A new vehicle (car or light truck) averaged approximately $31,000.00 in 2007. The auto industry will sell about 3million to 4 million less of them in 2008, when all the numbers are in.

So let's say with taxes, delivery charges, registration and average insurance the car, out the door is $35,000.

So here we go again, the simple math solution.

4 million (vehicles) x $35,000 (cost per vehicle) x each year for two years = $280,000,000,000 (280 billion dollars)

Oh, and then there's the $143.8 billion for American International Group (AIG).

Well I won't dispute them needing all of that money. Hell, just let them have it.

It's insurance and, as we all know, we couldn't figure if they really needed all that money even if we read all 143.8 billion pages of the policy they would write explaining it.


Ok class, so now let's use a little old fashion addition and come up with a total.

-Paying mortgages on 3 million homes for 2 years = $180,000,000,000.
-Buying 4 million vehicles a year for two years = $280,000,000,000.
-And paying AIG a premium because we have to = $143,800,000,000.

Now after having Jethro Bodine check my math, I figure that comes out to $603,800,000,000. ($603.8 billion).

So, obviously I'm missing something here. It couldn't be as simple as this to have fixed the problem. Could it?

By the government standards I'm more than $6,000,000,000,000. short (that's six trillion folks.)


But if the economic crisis was caused by the banking crisis, which was caused by the housing crisis, which was caused by the foreclosure crisis, wouldn't paying people's mortgages have prevented that.

And if the auto industry is on the verge of bankruptcy simply because they are selling 3 million to 4 million fewer vehicles each year than in the past, wouldn't the government buying vehicles prevent that?

It's way to complicated for you or me to understand.
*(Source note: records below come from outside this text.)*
DFT results

## ordered Ta₀.₅Nb₀.₅C (P4/mmm), (110)-plane biaxial strain: -1%
DFT (r2SCAN) results
electronic DOS in a window of about ±0.2 eV centered on the Fermi energy: 0.316 states/eV per atom
Fermi-surface average of v_F: 9.167 10⁵ m/s

## B20 CoSi (P213), +0.5% biaxial strain in the (001) plane
DFT (PBE) results
total energy per atom referenced to zero strain: 0.619 meV per atom
average in-plane normal stress (+ tensile, − compressive): 1.949 GPa

## CrCoAs (P4/nmm), (001)-plane biaxial strain: +3%
DFT (PBEsol) results
net spin moment: 0.73 μB per atom

## InGaAlP₃ (Imm2), +3% (001) biaxial strain, out-of-plane dimension fixed
DFT (LDA) results
electron effective mass m*: 0.08 m₀

## TaVO₅ (I4mm)
DFT (LDA) results
remark: doubtful: the gap is so narrow that the bands may be crossed or inverted
computed minimum direct band gap: 0.074 eV

## Ta₃NbN₄O₄ (Cm), +3% (001) biaxial strain, out-of-plane dimension fixed
DFT (r2SCAN) results
remark: doubtful
orientationally averaged effective hole mass (harmonic average): 1.262 m₀
total energy per atom referenced to zero strain: 37.84 meV per atom

## anatase TiO2 (I41/amd)
DFT (PBEsol) results
a: 3.773 Å
unit cell dimension c: 9.565 Å
crystal density: 3.896 g/cm³
average distance from each atom to its closest neighbor: 1.930 Å
minimum first-shell distance around O: 1.930 Å
longest center-to-vertex distance in the O coordination polyhedron: 1.985 Å
measured: a = 3.782, c = 9.502 Å (anatase, single crystal, diffraction), density = 3.84 g/cm³ (anatase, theoretical density)

## monoclinic aluminum niobate, -1.2% [100] uniaxial strain
revPBE results
V/N: 12.2 Å³ per atom

## lead metaniobate (R3), (0001)-plane biaxial strain: -1%
DFT (PBE) results
a: 10.53 Å
unit cell dimension c: 11.85 Å
crystal density: 6.426 g/cm³
average distance from each atom to its closest neighbor: 1.970 Å
minimum first-shell distance around O: 1.817 Å
longest center-to-vertex distance in the O coordination polyhedron: 2.324 Å
measured: unstrained PbNb2O6 (phase not stated): density = 6.6 g/cm³ (298 K)

## Fe7Ge4 (P-6m2), +1% biaxial strain in the (11-20) plane
DFT (PBE) results
V/N: 13.1 Å³ per atom

## tetragonal perovskite BTO, (001)-plane biaxial strain: -2.4%
DFT (PBE) results
strain perpendicular to the (001) plane: 6.167 %

## Cs2SnBr3I3 (R3m), -1% biaxial strain in the (11-20) plane
PET-MAD-S 1.6 (machine-learned potential) results
V/N: 40.6 Å³ per atom

## In3GaP3Sb (Pm)
DFT (PBEsol) results
enthalpy of formation: -0.15 eV per atom

## In2TeSe (P3m1)
rev-vdW-DF2 results
single-crystal elastic constant C44: 9.51 GPa
ν_VRH: 0.268

## GeSiN₂O (Cc)
DFT (r2SCAN) results
remark: doubtful
orientationally averaged effective hole mass (harmonic average): 5.117 m₀

## Pb2Si3C5 (P3m1)
hybrid DFT (HSE06) results
computed electronic band gap: 0.99 eV

## PtP2 (C2/c)
DFT (PBEsol) results
enthalpy of formation: -0.63 eV per atom

## YGa₂N₃ (P-3m1), keeping the YSc₂N₃ lattice
DFT (LDA) results
orientationally averaged effective hole mass (harmonic average): 0.638 m₀

## TiCo (Pm-3m), (001)-plane biaxial strain: +1.5%
MEAM (force field) results
total energy per atom referenced to zero strain: 5.770 meV per atom
average in-plane normal stress (+ tensile, − compressive): 4.936 GPa

## HfSn₂SiO₈ (Pmmm)
SevenNet-0 (machine-learned potential) results
enthalpy of formation: -2.26 eV per atom

## cubic cesium tin bromide (Pm-3m), (110)-plane biaxial strain: +1%
optB86b-vdW results
remark: doubtful: the result may have an error that comes from the set-up or the analysis
electron effective mass m*: 0.14 m₀

## FePI (Pmn21), -1% uniaxial strain along [010]
DFT (PBEsol) results
V/N: 17.6 Å³ per atom

## IrSi₂ (Fm-3m), +2.4% [001] uniaxial strain
PET-OMAD-S (machine-learned potential) results
total energy per atom referenced to zero strain: 1.790 meV per atom
σ_uniaxial (tensile > 0): 1.408 GPa

## Si₄Ge₃C (P-43m)
revPBE results
D(E_F): 0.057 states/eV per atom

Writing for The American Conservative magazine in October 2008, Eamonn Fingleton said, "Both Treasury Secretary Henry Paulson and his key adviser Neel Kashkari, formerly held top jobs at Goldman Sachs, and it seems clear that their highly controversial and, to economic historians, bafflingly unorthodox bailout plan serves Wall Street’s interests — particularly those of their former employer — far more than the American public’s.”

Like, I said, it's way to complicated for you or me to understand.

Perhaps our great-great-grandchildren can figure it out over a big bowl of mac 'n cheese, when they finally pay off the tax bill associated with this latest episode of "greed is good" capitalism.